I love that in this blog we can time travel anywhere each week. Now that the 2013 season has arrived, I couldn’t help wondering what the industry was buzzing about at this time 50 years ago. So let’s see what was happening in June 1963.

* Pool professionals were happy with the way the season began. May numbers were in and Pool News (as we were called then) declared on June 15 that “pool sales indicate a record-setting year ahead.” The stats were impressive, with Northeast construction up 25- to 35 percent in May 1963 compared with May 1962 – and Midwest builders reported a robust 40 percent jump in pool starts.
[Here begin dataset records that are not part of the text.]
bilayer of CaBr2 / ML-r2SCAN+rVV10 (remark: this method failed a lab check) / work of adhesion (Wad): 0.173 J/m2
a-Si0.8Tm0.2O1.9/InGaAs2 heterojunction / ML-r2SCAN with hybrid band edges (remark: a learned potential made the glass; this method failed a lab check; 4f levels left out) / conduction band lineup (Si0.8Tm0.2O1.9 measured from InGaAs2): 4.21 eV
P63/mmc Sm(0001) on R-3c Fe2O3(0001) / ML-r2SCAN+rVV10 with HSE06 band edges (remark: this method failed a lab check; 4f levels left out) / electron barrier height: 0.94 eV
monolayer PtS2 on NiAl(110) / ML-r2SCAN+rVV10 with HSE06 band edges (remark: this method failed a lab check) / electron barrier height: 1.22 eV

Dy<sub>2</sub>GeBr<sub>2</sub> (R-3m); an ML model of a calculation of effective masses (r²SCAN on HSE06+D3's structure, without spin-orbit coupling); average hole effective mass 0.92 m0
Mg<sub>4</sub>Ti<sub>3</sub>Zn<sub>2</sub>F<sub>24</sub> (P1); ML-r2SCAN; hole effective mass m<sub>p</sub>* 15.4 m0
GdSc<sub>3</sub>O<sub>6</sub> (P2<sub>1</sub>2<sub>1</sub>2<sub>1</sub>); ML-r2SCAN; hole effective mass m<sub>p</sub>* 7.7 m0
MnSiTiO6 (C2/m); ML-r²SCAN+U; hole effective mass m<sub>p</sub>* 2.25 m0
Cu2CeNa2Se4 (C2/m, no. 12); ML-r²SCAN+rVV10; hole effective mass m<sub>p</sub>* 1.33 m0
BiSiBO<sub>5</sub> (P2); ML-r2SCAN; hole effective mass m<sub>p</sub>* 1.80 m0
LiCoBr<sub>2</sub>F (P2<sub>1</sub>/m); ML-r²SCAN+U; hole effective mass m<sub>p</sub>* 2.37 m0
C<sub>5</sub>H<sub>7</sub>N<sub>2</sub>O<sub>3</sub>SiCa (P2<sub>1</sub>/c); ML-r²SCAN+rVV10; hole effective mass m<sub>p</sub>* 8.5 m0
Bi4Te3S3 (P21/c); ML-r²SCAN+rVV10; hole effective mass m<sub>p</sub>* 0.64 m0
B<sub>4</sub>VO<sub>7</sub> (Cmcm); ML-r²SCAN+U; hole effective mass m<sub>p</sub>* 18.0 m0
InIrS3 (I41/amd); ML-r²SCAN+rVV10; hole effective mass m<sub>p</sub>* 1.28 m0
C<sub>7</sub>H<sub>11</sub>N<sub>3</sub>O<sub>4</sub> (P2<sub>1</sub>); ML-r²SCAN+rVV10; hole effective mass m<sub>p</sub>* 8.7 m0
Lu<sub>3</sub>TiCuO<sub>7</sub> (P1); ML-r2SCAN; hole effective mass m<sub>p</sub>* 6.4 m0
Cr<sub>2</sub>Se<sub>2</sub>ClBr (Pmm2); ML-r²SCAN+rVV10; hole effective mass m<sub>p</sub>* 0.53 m0
Ba8Bi15PO48 (P312); ML-r2SCAN; hole effective mass m<sub>p</sub>* 9.4 m0
C<sub>10</sub>H<sub>18</sub>N<sub>4</sub>O<sub>3</sub> (Cmcm); ML-r²SCAN+rVV10; hole effective mass m<sub>p</sub>* 5.6 m0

Even Southern California, which experienced “the most sunless May in 22 years,” did better in the January-May 1963 period than in ’62.
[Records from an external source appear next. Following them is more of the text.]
ML estimates for real and hypothetical materials (not simulated directly)

Within ML-r²SCAN, a-HfO2 with a CdW metal gate, interfacial oxygen 4.5 nm⁻² (remark: a learned potential made the glass; this method failed a lab check) is found to have an effective work function of 4.44 eV.
a-HfO2 with a crystalline W3TaN4 metal gate, interfacial oxygen 7 nm⁻² was studied in ML-r²SCAN (remark: a learned potential made the glass; this method failed a lab check), where its effective work function equals 5.16 eV.
a-SiO2 with a crystalline Hf3NiN4 metal gate was studied in ML-r²SCAN (remark: a learned potential made the glass; this method failed a lab check), where its effective work function equals 4.36 eV.
Within ML-r²SCAN, a-ZrO2 with a Re3Os metal gate (remark: a learned potential made the glass; this method failed a lab check) is found to have an effective work function of 4.34 eV.
Within ML-r²SCAN, a-SiO2 with a Mo3Pt metal gate (remark: a learned potential made the glass; this method failed a lab check) is found to have an effective work function of 4.27 eV.
a-ZrO2 with a Pt3Tl metal gate was studied in ML-r²SCAN (remark: a learned potential made the glass; this method failed a lab check), where its effective work function equals 4.68 eV.
Within ML-r²SCAN, crystalline W3TaN4 on amorphous HfO2 (remark: a learned potential made the glass; this method failed a lab check) is found to have an effective work function of 4.75 eV.
largely disordered LaCa on amorphous HfO2 was studied in ML-r²SCAN (remark: a learned potential made the glass; this method failed a lab check), where its effective work function equals 3.29 eV.
a-SiO2 with a PdTi metal gate was studied in ML-r²SCAN (remark: a learned potential made the glass; this method failed a lab check), where its effective work function equals 4.10 eV.
Within ML-r²SCAN, largely disordered LuNb on amorphous Al2O3 (remark: a learned potential made the glass; this method failed a lab check) is found to have an effective work function of 3.37 eV.
a-SiO2 with a largely disordered BeRh metal gate was studied in ML-r²SCAN (remark: a learned potential made the glass; this method failed a lab check), where its effective work function equals 4.33 eV.
Within ML-r²SCAN, a-HfO2 with a crystalline Ru3Hf metal gate (remark: a learned potential made the glass; this method failed a lab check) is found to have an effective work function of 4.16 eV.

# Predictions of a model fitted to DFT for real and hypothetical materials (not calculations)

formula	space group	system	functional	remark	result
Nb(110) on CaWO4(112) (scheelite structure)	-	-	ML-r2SCAN+rVV10	this method failed a lab check	work of interfacial separation per unit area 1.51 J/m^2
Nb₃Ga₂–AlSb(001) interface	-	-	ML-r2SCAN	-	interfacial energy 1.09 J/m^2
amorphous Co89Al11	-	-	ML-r2SCAN	a learned potential made the glass	ΔE_f 0.02 eV/atom
amorphous Ge38La36Mg26 oxynitride with 29% N	-	-	ML-r2SCAN	a learned potential made the glass	DC dielectric constant 17.2
trigonal Ba₃(SH)₄S	P3̄m1	interstitial chlorine atom (Clᵢ), in the growth that favours it most	ML-r2SCAN with HSE06 band edges	further charges may be stable	ΔH_f (E_F = E_VBM + E_g/2) 1.37 eV
Sn₀.₁₂₅Si₀.₈₇₅–Si₀.₈₇₅Ge₀.₀₉₃₇₅Sn₀.₀₃₁₂₅ heterointerface grown on Ge(110)	-	-	ML-HSE06 + SOC	this method failed a lab check	conduction band offset E_c(Si₀.₈₇₅Ge₀.₀₉₃₇₅Sn₀.₀₃₁₂₅) − E_c(Si₀.₈₇₅Sn₀.₁₂₅) -0.06 eV
Pd(110)/Lu₂SiO₅(101̄) contact	-	-	ML-r2SCAN+rVV10 with HSE06 band edges	this method failed a lab check	electron injection barrier 3.04 eV
Cs2RbGe3P3	Cmcm	(112) surface, from the bulk band edges	ML-r2SCAN	-	ionisation energy 3.16 eV
Hf2Al3Sn3	P1	-	ML-PBEsol + SOC	-	intrinsic resistivity at 300 K 23.4 μΩ cm
Pd8InTe2	C2/m	-	ML-r2SCAN	-	B_0 129 GPa
TiSi	Pnma	(301) surface	ML-PBEsol	-	workfunction 4.12 eV
TiTa/a-SiO₂	-	-	ML-r2SCAN	a learned potential made the glass	unrelaxed work of adhesion 3.17 J/m^2
monolayer WS2 on Ir(111)	-	-	ML-r2SCAN+rVV10	-	rigid work of separation 1.19 J/m^2
tetragonal intermetallic BaCaAuSn₂	I4̄m2	-	ML-r2SCAN	-	predicted bandgap energy 0.00 eV
amorphous 70.5WO₃–13.6Al₂O₃–15.9GeO₂ (mol%)	-	-	ML-r2SCAN+rVV10	a learned potential made the glass	ΔE_f -2.33 eV/atom
monoclinic Y₈CuTe₄S₃	P2/m	-	ML-r2SCAN+rVV10	-	ħω_p 2.45 eV
Y2ScCr6N9	R-3	-	ML-HSE06	-	predicted bandgap energy 2.18 eV
InP–Mg₀.₆₂₅Zn₀.₃₇₅Te heterointerface grown on Hg₀.₆₂₅Mg₀.₃₇₅S(001)	-	-	ML-HSE06 + SOC	this method failed a lab check	conduction band offset E_c(Zn₀.₃₇₅Mg₀.₆₂₅Te) − E_c(InP) 0.91 eV
amorphous Sb₂₀Si₁₅Te₄₇Se₁₈	-	-	an ML model of a learned potential	-	mass density 4.84 g/cm^3
double-layer NiBr	-	-	ML-r2SCAN+rVV10	this method failed a lab check	separation work 0.261 J/m^2
Si₀.₂₈₁₂₅Ge₀.₅₉₃₇₅Sn₀.₁₂₅–Ge₀.₁₂₅Si₀.₈₇₅ heterointerface grown on Ge(001)	-	-	ML-HSE06 + SOC	this method failed a lab check	valence band offset E_v(Si₀.₂₈₁₂₅Ge₀.₅₉₃₇₅Sn₀.₁₂₅) − E_v(Si₀.₈₇₅Ge₀.₁₂₅) 0.45 eV
NaSr2BiBr	P21/m	-	ML-DD-r2SCANH with spin-orbit coupling	-	predicted bandgap energy 0.89 eV
PbBrF(001)/ZnSiN₂(010) interface	-	-	ML-r2SCAN+rVV10	this method failed a lab check	interface separation energy 0.54 J/m^2
Os7B3	P63mc	-	ML-PBEsol + SOC	-	intrinsic resistivity at 300 K 131 μΩ cm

* An interesting chart from the National Swimming Pool Institute (now APSP) was released. It showed a total of 420,800 U.S. pools in residential; apartment/hotel/motel; municipal; school; and aquatics facility settings for January 1963, with 288,800 residential. Compare that with January 1958, when there were 133,000 pools, 87,500 of which were residential.
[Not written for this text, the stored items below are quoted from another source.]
Surrogate-model predictions for possibly hypothetical materials (not calculations)

* crystalline TiWC2 on amorphous ZrO2: ML-r²SCAN (remark: a learned potential made the glass; this method failed a lab check) gate electrode EWF 4.1 eV
* cubic TaNi6Be (Fm-3m): ML-r²SCAN bulk elastic modulus 227 GPa
* monoclinic KNbPd4 (C2/c), V_K^{0}, K-rich: ML-r2SCAN+rVV10 formation enthalpy 1.5 eV
* AlAs/In0.0625Al0.125Ga0.8125P0.875Sb0.125, (001) orientation, at the in-plane lattice constant of InP: ML-HSE06 + spin-orbit coupling (remark: this method failed a lab check) CBO (In0.0625Al0.125Ga0.8125P0.875Sb0.125 − AlAs) -0.1 eV
* bilayer CdTe2Se: ML-r2SCAN+rVV10 (remark: this method failed a lab check) work of separation W_sep 0.39 J/m^2
* Ba0.5Pb0.5SnO3/LaAl0.25Lu0.75O3 on SrSnO3(001): an ML model of a dielectric-dependent hybrid + spin-orbit coupling (remark: this method failed a lab check) CBO (LaAl0.25Lu0.75O3 − Ba0.5Pb0.5SnO3) 3.7 eV
* Mn3GaGe4 (P-4n2): ML-r²SCAN bulk resistivity at room temperature 101 μΩ cm
* hexagonal Mg3Ni13B2 (P6/mmm): ML-r²SCAN predicted E_gap 0.0 eV
* AgMg (110)/GaPO4 (01−12) (berlinite type): ML-r2SCAN+rVV10 (remark: this method failed a lab check) W_sep 1.3 J/m^2
* orthorhombic Sr2MgSb2 (Cmc21), temperature: 300: ML-r2SCAN+rVV10 average lattice thermal conductivity κL at 300 K without isotope scattering (Boltzmann transport equation, r2SCAN) 2.0 W/(m K)
* hexagonal La2Ca3Ga5Si5 (P-6m2): ML-r²SCAN bulk elastic modulus 68 GPa
* triclinic Eu7Ti12Cr7Ga3Ge22 (P1): ML-r²SCAN mean linear CTE at 300 K 12 ×10⁻⁶ K⁻¹
* Y2NiBC2 (P4/nmm): ML-r²SCAN predicted E_gap 0.0 eV
* Rh3Nb deposited on a-ZrO2: ML-r²SCAN (remark: a learned potential made the glass; this method failed a lab check) gate electrode EWF 4.5 eV
* Li6Mn4P3WO17 (R3): ML-r2SCAN+U enthalpy of formation -2.4 eV per atom
* Sb3Cu (P4/mmm): ML-r²SCAN predicted E_gap 0.0 eV
* triclinic HfCu23Al8 (P-1): ML-r²SCAN predicted E_gap 0.0 eV
* monoclinic H3Zn4Bi2 (C2/m): ML-GGA-PBEsol predicted E_gap 0.0 eV
* ScPt3/H-terminated diamond (110) contact: ML-r2SCAN with HSE06 band edges (remark: this method failed a lab check) barrier height ΦBn 4.9 eV
* triclinic Ti2NbBiPd4 (P1): ML-r2SCAN, quasi-harmonic to first order αV/3 at 300 K (r2SCAN) 11 ×10⁻⁶ K⁻¹
* V (110)/C-ended WC (0001) (tungsten carbide type): ML-r2SCAN+rVV10 (remark: this method failed a lab check) W_sep 6.6 J/m^2
* trigonal Sc2HfCo3 (P-3m1), (02-21) facet: ML-r²SCAN E_surf 2.2 J/m^2
* hexagonal Y3CoAlS7 (P63): ML-r2SCAN+rVV10 electron effective mass 8 m_e
* Zn5SeS4 (I-4m2), (001) surface: ML-r²SCAN E_surf 0.7 J/m^2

* For drama, there was the national NSPI show. Cleveland was announced as the site for the Jan. 16-19, 1965, event and howls were heard across the nation. A regional group, the Swimming Pool Association of Southern California, protested the choice, calling for a West Coast venue. The main argument was that because the 1964 show would be in Chicago, it would be too much to have two cold-weather locations in a row. The debate got heated, inspiring four front-page stories in Pool News in 1963. An NSPI survey of exhibitors showed 77 percent would go to Cleveland, but most Southern California exhibitors would do so “under protest” and would cut back on their booths. The final verdict? The NSPI Executive Committee reconfirmed Cleveland as the 1965 convention site by late July. The show must go on!

* Also in '63, a four-man committee chaired by H.E. “Buzz” Hayes began studying the effects of regional shows on the annual NSPI convention. In the early days, there was much talk about whether regional shows should be ditched in favor of one big national show, but we’ll save that discussion for another time.